** TEXT PASSAGE follows **

4.2 Making a function

Creating the code underlying Figure 4-12 of Tanimura (2021) likely involved a lot of copy-pasting and editing (e.g., to create new CASE statements for the new cutoffs and new WHERE clauses) even before moving the code (or data) to Python or Tableau to make the plot. The code above suggests that we might accomplish variants on the plot more programmatically and I pursue this idea in this section.

One benefit of doing this is that I can show how putting the survival data into a canonical structure can make it easier to run variants based on different populations and cohort definitions.

First, I put the essence of the code in the following function with the only real edits being that I use more generic names for the tables and fields and put the cutoffs to be used in a variable cutoffs.

make_plot <- function(cohorts, survival_data, cutoffs = c(10, 20)) {
  plot_data <-
    survival_data |>
    mutate(event_time = age(event_date, entry_date)) |>
    inner_join(cohorts, by = "id") |>
    mutate(reps = n(), .by = cohort) |>
    mutate(cum_ids = cumsum(1), .by = cohort, .order = event_time) |>
    mutate(cum_ids = max(cum_ids, na.rm = TRUE),
           .by = c(cohort, event_time)) |>
    mutate(pct = cum_ids / reps) 
  
  event_time_cutoffs <-
    tibble(cutoff = cutoffs) |>
    copy_to(db, df = _, name = "event_time_cutoffs",
            overwrite = TRUE) |>
    mutate(cutoff = years(cutoff))

** End of TEXT PASSAGE **

* _WORK TO COMPLETE_: According to the passage on making a function, what is the name of the variable that holds the cutoffs to be used?

** STORED DATA follows **

DFT results

Calculations on In5Ga3As8 (R3m) with GGA-PBEsol yield a volume of 26.1 Å³/atom.
Calculations on ordered In0.5Al0.25Ga0.25P0.5Sb0.5 (Cm) with PET-MAD-S 1.6 (machine-learned potential) yield a volume of 27.1 Å³/atom.
With GGA-PBEsol, we obtain for Zn2GeTe4 (I-4) a volume of 29.0 Å³/atom.
With r2SCAN+rVV10, we obtain for AgCuCdSnSe2S2 (P1) a volume of 24.0 Å³/atom.
With r²SCAN, we obtain for GeSnO3 (R-3) a volume of 15.9 Å³/atom.
With GGA-PBEsol, we obtain for intermetallic Zr3W2 (I4/mmm) a volume of 19.1 Å³/atom.
With vdW-DF3-opt2, we obtain for the hafnium titanium nitride HfTi2N2 (Immm) (at 7.5 GPa) a volume of 11.8 Å³/atom.
Calculations on Y2AsO2 (I4/mmm) with HSE12s yield a volume of 18.1 Å³/atom.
Calculations on MgZn$_3$Si$_2$O$_8$ (Cm, #8) with r2SCAN+D4 (remark: doubtful: the cell and its end members may not have kept one structure) yield an energy of mixing from Mg2SiO4 and Zn2SiO4 in the Cmc21 structure of 1.294 meV/atom.
Calculations on Mg$_3$ZnSi$_2$O$_8$ (Cm, #8) with r2SCAN (remark: doubtful: the cell and its end members may not have kept one structure) yield an energy of mixing from Mg2SiO4 and Zn2SiO4 in the Cmc21 structure of 0.519 meV/atom.
Calculations on MgZnSiO$_4$ (Cmc2$_1$, #36) with rigid-ion Morse (force field) (remark: doubtful: the cell and its end members may not have kept one structure) yield an energy of mixing from Mg2SiO4 and Zn2SiO4 in the Cmc21 structure of 10.96 meV/atom.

BaOsBiO6 (barium osmium bismuth oxide) (#149), neutral oxygen vacancy (V_{O}), 27 atoms per supercell by HISS -> total spin magnetic moment of the cell 5 μ_B, maximum site-projected spin moment 1.620 μ_B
Q: What does LDA give for a neutral O vacancy (site 2 of 4) in HfZrO4 (HZO) (space group #7) (24-atom cell, from the pure elements)?
A: The energy of formation is 6.84 eV.

Task: estimate the PBE0@PBE result for the (0001) surface of β-Si3N4 (space group P63/m) (5.9 Å film).
Answer: calculated E_g^dir 4.312 eV
Measurements on bulk Si3N4 (γ, spinel, Fd-3m) find a band gap of 5.05 eV (direct).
rock-salt MgO with 5 Be for Mg in 16 formula units, one quasi-random cell, stress-free, space group P1, pseudocubic axes a ≤ b ≤ c, single domain at 0 K and fixed strain
functional: PBEsol
remark: the same calculation in r2SCAN+rVV10 missed its lab check; r2SCAN+rVV10 misses the rise in permittivity seen in real (Be,Mg)O films
mean static relative permittivity: 11.4
static εr (E ∥ a): 12.7
static εr along b: 10.2
εc(0): 11.4

ZrO2 in the polar orthorhombic Pca2_1 structure with Y replacing 6.25% of the cations and O vacancies on 1.56% (compensating) and 1.56% (uncompensated) of the O sites, stress-free, one quasi-random Zr30Y2O62 cell
functional: HSE06
remark: not checked against measurements
tr(ε^S)/3 (static, relative): 25.5
ε∞ (mean): 4.77
static dielectric constant for E ∥ a (long axis), clamped cell: 21.0
ε22^S (static): 26.5
εc at fixed strain (static, polar axis): 29.1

Task: estimate the r2SCAN result for diffusion of interstitial Br in θ-alumina (q = +1).
Answer: migration energy along [0 1 0] 0.27 eV, upper bound on the migration barrier in the (2 0 -1) plane 3.01 eV and upper bound on the 3D migration barrier 3.12 eV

At the DFT-r2SCAN level, F diffusing interstitially in orthorhombic titanium disilicide (space group Cmcm, no. 63) (at the highest-energy saddle point for 3D diffusion, F coordinated by 2 Si and 2 Ti) shows a shortest F-Si interatomic distance of 1.90 Å, a shortest F-Ti interatomic distance of 2.06 Å, a separation of the fluorine atom from the closest ideal F-neighboring silicon lattice site of 1.54 Å and a F jump distance of 2.27 Å.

Q: What does r2SCAN give for K₄TiO₄ (space group P1̄, triclinic)?
A: The cell volume per atom is 18.9 Å³/atom.

Q: What does r²SCAN+rVV10 give for K2TaCl4F2 (space group C2/m)?
A: The cell volume per atom is 23.3 Å³/atom.

Q: What does r2SCAN give for SrMg₂Sn₂ (space group P2₁/m, monoclinic)?
A: The cell volume per atom is 28.0 Å³/atom.

Q: What does r²SCAN+rVV10 give for Na₃Nd₂AcTe₆ (space group C2/m, monoclinic)?
A: The cell volume per atom is 34.0 Å³/atom.

Q: What does r²SCAN+U give for W2(PO4)3 (space group P21/c)?
A: The cell volume per atom is 13.2 Å³/atom.

Task: estimate the r²SCAN+rVV10 result for In₂TaBr₈ (space group P1̄, triclinic).
Answer: cell volume per atom 32.4 Å³/atom

Q: What does r2SCAN give for Th₂SbON (space group I4̄m2, tetragonal)?
A: The cell volume per atom is 21.2 Å³/atom.

Task: estimate the r2SCAN result for Nb2RhIr3 (space group Cmmm).
Answer: cell volume per atom 15.2 Å³/atom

Formula, Space group, Case, Method, Remark, Result
Y2ScInN4, C2/m, -, DFT-PBE, doubtful: it includes the strain energy of another functional's geometry, heat of formation -1.43 eV/atom
ScSbSTe₂, "R3m, No. 160", "two-dimensional (2D) nanosheet, 1 ML", PBE+D3(BJ), doubtful, EA 3.32 eV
{"formula": "perovskite BiRhO3", "case": "(001) surface plane, 10.6 Å film", "xc": "r2SCAN", "remark": "doubtful: the cells may differ in a second way, such as a distortion that only some of them made, so their differences needn't come from the stated change", "electron affinity [eV]": 4.31}
{"formula": "Na3LaCl6", "sg": "#148", "case": "(10-10) surface plane, 8.1 Å film", "xc": "r2SCAN+rVV10", "electron affinity [eV]": 3.03}
{"formula": "GeSi2", "sg": "P21/m", "case": "(010) surface, 7.8 Å film, hydrogen-capped", "xc": "HISS", "electron affinity [eV]": 3.06}
{"formula": "ZnBi2O4", "sg": "C2/m", "case": "(010) surface, 6.8 Å film", "xc": "HSE06", "electron affinity [eV]": 2.77}
{"formula": "RbAlO2", "sg": "I-42d", "case": "(110) surface, 7.9 Å film", "xc": "HSE12s", "electron affinity [eV]": 1.33}
{"formula": "CuHgSI", "sg": "Pna21", "case": "(010) surface, 4.2 Å film", "xc": "r2SCAN", "electron affinity [eV]": 3.68}
{"formula": "LiFeCl4", "sg": "#82", "case": "(100) surface plane, 8.4 Å film", "xc": "PBEsol", "electron affinity [eV]": 6.24}
{"formula": "FrAgS", "sg": "#63", "case": "(010) surface plane, 13.7 Å film", "xc": "r2SCAN", "electron affinity [eV]": 1.89}
{"formula": "Cu2InAlS4", "sg": "I-42m", "case": "(100) surface, 10.8 Å film", "xc": "r2SCAN", "electron affinity [eV]": 4.07}
{"formula": "FrAsH", "sg": "C2/m", "case": "(010) surface, 5.7 Å film", "xc": "HSEsol", "electron affinity [eV]": 0.86}
{"formula": "ordered BeSe0.5Te0.5", "sg": "#122", "case": "(110) surface plane, 9.5 Å film", "xc": "HSE03", "electron affinity [eV]": 3.60}
{"formula": "RbHgBr3", "sg": "C2/m", "case": "(001) surface, 10.2 Å film", "xc": "r2SCAN", "electron affinity [eV]": 3.76}
{"formula": "CaI2", "sg": "#166", "case": "nanosheet, 2 layers", "xc": "r2SCAN+rVV10", "electron affinity [eV]": 2.77}
{"formula": "LiLuTe2", "sg": "#164", "case": "(11-20) surface plane, 8.4 Å film", "xc": "HSE06", "electron affinity [eV]": 3.32}
{"formula": "Si2CGe", "sg": "#8", "case": "(010) surface plane, 10.0 Å film", "xc": "r2SCAN", "electron affinity [eV]": 4.24}
{"formula": "KAuTe2", "sg": "#127", "case": "(100) surface plane, 8.0 Å film", "xc": "r2SCAN", "electron affinity [eV]": 4.33}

ordered Zr₀.₅Ti₀.₅Si [P2₁/m, #11], neutral missing silicon atom (next to 2 Si, 3 Ti and 4 Zr), supercell size: 32 atoms, reference: pure elements
functional: DFT-r2SCAN
remark: doubtful: it includes the strain energy of another functional's geometry
defect formation enthalpy ΔHf: 2.67 eV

Formula  Symmetry  Case  Method  Result
orthorhombic HgSn2PbTe4  Cmmm  -  DFT (LDA)  density of states within about 0.4 eV of the Fermi level 0.277 states/eV per atom
triclinic Al4MoNb3  P-1  -  DFT-r2SCAN  density of states within about 0.4 eV of the Fermi level 0.662 states/eV per atom
Mn2Pd12BiSb  I4/mmm  spins alternating (101) planes  DFT-PBEsol  density of states within about 0.4 eV of the Fermi level 0.719 states/eV per atom; largest spin moment on one atom 3.914 μB; energy relative to the ferromagnetic start 37.36 meV per Mn atom
tetragonal SnMnMg  P4/nmm  ↑↓↑↓ spin stacking of (110) planes  DFT-PBEsol  density of states within about 0.4 eV of the Fermi level 0.776 states/eV per atom; largest spin moment on one atom 3.070 μB; energy relative to the ferromagnetic start 86.69 meV per Mn atom
tetragonal GaAlPt10As2  I4/mmm  -  SCAN  density of states within about 0.4 eV of the Fermi level 0.230 states/eV per atom
Mo2Re2S3Te5  P3m1  at 1 GPa  DFT-r2SCAN  density of states within about 0.4 eV of the Fermi level 0.363 states/eV per atom; spin polarisation near the Fermi level 22.61 %; largest spin moment on one atom 0.716 μB
trigonal Al7Ir5  P3m1  cell parameters taken from Ir5Co7  DFT-PBEsol  density of states within about 0.4 eV of the Fermi level 0.411 states/eV per atom
orthorhombic IrTi2WO8  Cmm2  -  DFT-PBEsol  density of states within about 0.4 eV of the Fermi level 0.197 states/eV per atom
Mo2InGaO8  Imm2  at 7.5 GPa  LAK  density of states within about 0.4 eV of the Fermi level 0.201 states/eV per atom; spin polarisation near the Fermi level 91.91 %; largest spin moment on one atom 1.270 μB
orthorhombic RuHfGe  Pnma  -  AM05  density of states within about 0.4 eV of the Fermi level 0.442 states/eV per atom
orthorhombic Al4Ni2CoIr  Pmm2  -  rMS-RPBEl  density of states within about 0.4 eV of the Fermi level 0.458 states/eV per atom
Ag2CdPbSSe3  Amm2  -  PBEsol+D3(BJ)  density of states within about 0.4 eV of the Fermi level 0.488 states/eV per atom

Computed values

When the (103) surface of ZrMnIr (Imma) is calculated with r2SCAN meta-GGA, the surface formation energy is 2.25 J m-2.
When monoclinic NbKSBr4 (C2) is calculated with HSE06+D3, the theoretical smallest direct gap is 2.66 eV, the theoretical energy gap including spin-orbit interaction is 2.45 eV, the ρ is 3.97 g/cc and the signed distance to the hull of all other phases (positive above) is 69 meV/atom.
Simulation summary

Task: estimate the PBE+D3(BJ) result for hexagonal Mo1 Re1 S4 (P-6m2) (remark: without LO-TO splitting).
Answer: highest Γ-point phonon frequency 453 cm-1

Calculated properties

| Compound | Method | Shortest Ag-C distance to the leaving ligand in the reactant [Å] | Longest Ag-C distance to the leaving ligand in the reactant [Å] | Total Wiberg-Mayer bond order to the leaving ligand | Relaxed force constant of the bond that breaks [N/m] | Bader charge on the leaving ligand in the reactant [e] | Electronic dissociation energy to unrelaxed fragments [kJ/mol] |
|---|---|---|---|---|---|---|---|
| gas-phase reaction Ag(iPrCp) → Ag + iPrCp | PBE0-D3(BJ) | 2.156 | 3.508 | 0.90 | 126 | -0.34 | 164 |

{"formula": "ScGe2SbSe5", "case": "ultrathin sheet, biaxially strained in plane by -3%", "xc": "GGA-PBEsol", "ΔE vs. the undeformed cell [meV per atom]": 15.59, "average in-plane stress σ2D (+ tensile, − compressive) [N/m]": -5.810}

## non-crystalline InGaZnO$_4$, Zn atom (bonded to 5 O; 3.92 Å from the defect) at interstitial H (charge -1; as H on metal; nearest metals Zn at 1.8 Å, Ga at 1.8 Å, In at 2.1 Å, In at 2.7 Å and Zn at 3.1 Å)
DFT-r2SCAN results
remark: not checked against measurements; a learned potential made the glass; usually not the lowest form at this charge; without the cell's charged background, about 0.2 eV higher per unit of positive charge; with the core hole its sign may differ
ΔE$_B$(Zn 1s, initial state) with respect to the pristine-film Zn average: -0.05 eV
initial-state zinc 1s core-electron binding energy minus that of the same atom without the defect: -0.01 eV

** End of STORED DATA **

* _SOLUTION TO THIS TASK_: cutoffs